_Document text:_
FURTHER THOUGHTS ON THE TAX CUTS

The Obama tax cut plan appears less meaty than the $900B in deficit addition that is advertised.  It essentially keeps plans in place rather than adding substantively to the recovery.  All in all, the plan seems to rhyme with the Obama presidency – providing big hopes and coming up well short.  Talk about speaking loudly and carrying a small stick…..The plan breaks down approximately as follows:

  • The payroll tax cut is the only part of the plan that the President appears to have negotiated ardently for.  This portion of the cut is a reduction in social security taxes to 4.2% from 6.2% in 2011.  This would generate an additional 2% for employed workers.  Total deficit addition: $120B.
  • The Making Work Pay tax, part of the original stimulus plan, will not be extended.  This will reduce the deficit by $60B a year.
  • Unemployment benefits will be extended for 13 months maintaining $56B in the deficit.
  • The Bush tax cuts will be extended for two years with a provision protecting estates under $5MM from the estate tax.  The tax rate on qualifying estates will be 35%.  This is projected to add less than $10B to the deficit.
  • The Earned Income Tax Credit, the Child Tax Credit and the American Opportunity Tax Credit, all parts of the stimulus plan will be extended.   This will maintain $40B in the current deficit.

_Action item:_ According to the text on the tax cuts, for how many months will unemployment benefits be extended?

_Data section:_
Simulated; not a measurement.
{"formula": "Ba4P2O", "space_group": "Cmce", "property": "infrared spectrum", "method": {"name": "r²SCAN+rVV10, from the harmonic vibrations at Γ and the Born charges, with the response to a field in r²SCAN", "program": "dft", "known_error": "In our tests of r²SCAN on 200 measured infrared and Raman lines of 41 crystals, half of the frequencies were within 1.6% and nine in ten within 7%, soft ones worst, but no intensity was compared with a measurement."}, "notes": ["By symmetry, the optical modes are 5Ag + 4B1g + 3B2g + 6B3g, seen in Raman spectra alone; 7B1u + 6B2u + 4B3u, seen in infrared spectra alone; and 4Au, seen in neither.", "The lines are at their harmonic, transverse frequencies, and a negative one is imaginary. Stability away from Γ wasn't calculated. Intensities are areas, averaged over directions and for a mole of the formula as it's written. A relative one has the largest as 100, and is null where symmetry forbids the line. Brackets give the direction of the field that is absorbed. Only the main shares of the kinetic energy are given. A line with no motion named may still stretch bonds.", "The remaining notes are on the crystal's structure and ground state.", "The gap in r²SCAN+rVV10 is typically 20 to 30% too narrow, by our tests."], "caution": "Some of these results are doubtful; see the notes after them.", "structure": {"cell": {"a": 7.13, "b": 16.552, "c": 7.447}, "sites": [["Ba", "8e", 0.25, 0.0178, 0.25], ["Ba", "8f", 0, 0.1763, 0.9414], ["P", "8f", 0, 0.1351, 0.5214], ["O", "4a", 0, 0, 0]], "relaxed_in": "r²SCAN+rVV10", "starting_structure": "a calculated one from the Materials Project"}, "values": {"infrared_active_lines": 17, "strongest_line_cm-1": 150, "its_intensity_km_per_mol": 1041, "total_intensity_km_per_mol": 4693, "highest_polar_longitudinal_frequency_cm-1": 397, "lines": [{"frequency_cm-1": -12, "symmetry": "B1g", "relative_intensity": null, "raman_active": true, "kinetic_energy": "Ba 97%"}, {"frequency_cm-1": 22, "symmetry": "B3u (∥ a)", "relative_intensity": 13, "raman_active": false, "kinetic_energy": "Ba 89%"}, {"frequency_cm-1": 35, "symmetry": "B2u (∥ b)", "relative_intensity": 47, "raman_active": false, "kinetic_energy": "O 68%, Ba 28%", "motion": "stretches Ba–O"}, {"frequency_cm-1": 38, "symmetry": "B2g", "relative_intensity": null, "raman_active": true, "kinetic_energy": "Ba 95%"}, {"frequency_cm-1": 45, "symmetry": "Au", "relative_intensity": null, "raman_active": false, "kinetic_energy": "Ba 100%"}, {"frequency_cm-1": 50, "symmetry": "Ag", "relative_intensity": null, "raman_active": true, "kinetic_energy": "Ba 99%"}, {"frequency_cm-1": 50, "symmetry": "Au", "relative_intensity": null, "raman_active": false, "kinetic_energy": "Ba 97%"}, {"frequency_cm-1": 58, "symmetry": "B1g", "relative_intensity": null, "raman_active": true, "kinetic_energy": "Ba 100%"}, {"frequency_cm-1": 61, "symmetry": "B1u (∥ c)", "relative_intensity": 3, "raman_active": false, "kinetic_energy": "Ba 96%"}, {"frequency_cm-1": 67, "symmetry": "B3g", "relative_intensity": null, "raman_active": true, "kinetic_energy": "Ba 96%"}, {"frequency_cm-1": 72, "symmetry": "B1u (∥ c)", "relative_intensity": 1, "raman_active": false, "kinetic_energy": "Ba 90%"}, {"frequency_cm-1": 82, "symmetry": "B3g", "relative_intensity": null, "raman_active": true, "kinetic_energy": "Ba 94%"}, {"frequency_cm-1": 83, "symmetry": "Ag", "relative_intensity": null, "raman_active": true, "kinetic_energy": "Ba 99%"}, {"frequency_cm-1": 85, "symmetry": "B1g", "relative_intensity": null, "raman_active": true, "kinetic_energy": "Ba 100%"}, {"frequency_cm-1": 89, "symmetry": "B2g", "relative_intensity": null, "raman_active": true, "kinetic_energy": "Ba 97%"}, {"frequency_cm-1": 92, "symmetry": "B2u (∥ b)", "relative_intensity": 0, "raman_active": false, "kinetic_energy": "Ba 99%"}, {"frequency_cm-1": 100, "symmetry": "B3u (∥ a)", "relative_intensity": 67, "raman_active": false, "kinetic_energy": "Ba 56%, P 41%"}, {"frequency_cm-1": 104, "symmetry": "Ag", "relative_intensity": null, "raman_active": true, "kinetic_energy": "Ba 97%"}, {"frequency_cm-1": 106, "symmetry": "B1u (∥ c)", "relative_intensity": 2, "raman_active": false, "kinetic_energy": "Ba 77%, O 19%"}, {"frequency_cm-1": 111, "symmetry": "B3u (∥ a)", "relative_intensity": 24, "raman_active": false, "kinetic_energy": "Ba 61%, P 37%"}, {"frequency_cm-1": 119, "symmetry": "B3g", "relative_intensity": null, "raman_active": true, "kinetic_energy": "Ba 99%"}, {"frequency_cm-1": 122, "symmetry": "B2u (∥ b)", "relative_intensity": 25, "raman_active": false, "kinetic_energy": "Ba 69%, P 18%"}, {"frequency_cm-1": 126, "symmetry": "B1g", "relative_intensity": null, "raman_active": true, "kinetic_energy": "P 97%"}, {"frequency_cm-1": 127, "symmetry": "B1u (∥ c)", "relative_intensity": 0, "raman_active": false, "kinetic_energy": "O 65%, P 22%", "motion": "stretches Ba–O"}, {"frequency_cm-1": 139, "symmetry": "B2g", "relative_intensity": null, "raman_active": true, "kinetic_energy": "P 92%"}, {"frequency_cm-1": 145, "symmetry": "Au", "relative_intensity": null, "raman_active": false, "kinetic_energy": "P 94%"}, {"frequency_cm-1": 150, "symmetry": "B1u (∥ c)", "relative_intensity": 100, "raman_active": false, "kinetic_energy": "P 78%, Ba 18%"}, {"frequency_cm-1": 160, "symmetry": "Ag", "relative_intensity": null, "raman_active": true, "kinetic_energy": "P 95%"}, {"frequency_cm-1": 162, "symmetry": "B3g", "relative_intensity": null, "raman_active": true, "kinetic_energy": "P 66%, Ba 34%"}, {"frequency_cm-1": 180, "symmetry": "B3g", "relative_intensity": null, "raman_active": true, "kinetic_energy": "Ba 66%, P 34%"}, {"frequency_cm-1": 190, "symmetry": "B2u (∥ b)", "relative_intensity": 47, "raman_active": false, "kinetic_energy": "P 93%"}, {"frequency_cm-1": 201, "symmetry": "B2u (∥ b)", "relative_intensity": 5, "raman_active": false, "kinetic_energy": "P 73%, O 17%"}, {"frequency_cm-1": 202, "symmetry": "B3g", "relative_intensity": null, "raman_active": true, "kinetic_energy": "P 91%"}, {"frequency_cm-1": 210, "symmetry": "B1u (∥ c)", "relative_intensity": 10, "raman_active": false, "kinetic_energy": "P 79%, O 16%"}, {"frequency_cm-1": 235, "symmetry": "Ag", "relative_intensity": null, "raman_active": true, "kinetic_energy": "P 100%"}, {"frequency_cm-1": 249, "symmetry": "B3u (∥ a)", "relative_intensity": 53, "raman_active": false, "kinetic_energy": "O 92%", "motion": "stretches Ba–O"}, {"frequency_cm-1": 251, "symmetry": "B1u (∥ c)", "relative_intensity": 53, "raman_active": false, "kinetic_energy": "O 86%", "motion": "stretches Ba–O"}, {"frequency_cm-1": 376, "symmetry": "Au", "relative_intensity": null, "raman_active": false, "kinetic_energy": "O 97%", "motion": "stretches Ba–O"}, {"frequency_cm-1": 397, "symmetry": "B2u (∥ b)", "relative_intensity": 0, "raman_active": false, "kinetic_energy": "O 98%", "motion": "stretches Ba–O"}]}, "ground_state": {"method": "r²SCAN+rVV10", "program": "dft", "energy_above_hull_meV_per_atom": 0, "magnetic_order": "none"}, "notes_on_the_results": {"notes": ["The Born charges, as means over directions and each element's atoms, are 2.55 for Ba, −3.58 for P and −3.04 for O.", "The polar mode at 35 cm⁻¹ is so soft that a small error in the forces would move it far.", "The lowest vibration at Γ, at 12i cm⁻¹, is too near zero to tell whether the crystal would distort."]}, "run_times": {"this_property": ["r²SCAN+rVV10 finite-difference Γ-point phonons with their ground state, 2 runs (14 atoms): 1.8 min (75 k-points) and 3.4 min (200 k-points) on 16 vCPUs (AMD EPYC).", "r²SCAN DFPT permittivity and Born charges with their ground state (14 atoms, 75 k-points, 6×6×6 k-mesh for the density and further k-points of its own for the field's response): 89 s on 16 vCPUs (AMD EPYC).", "Together these used 1.8 vCPU-hours."]}}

_Written solution:_ 13 months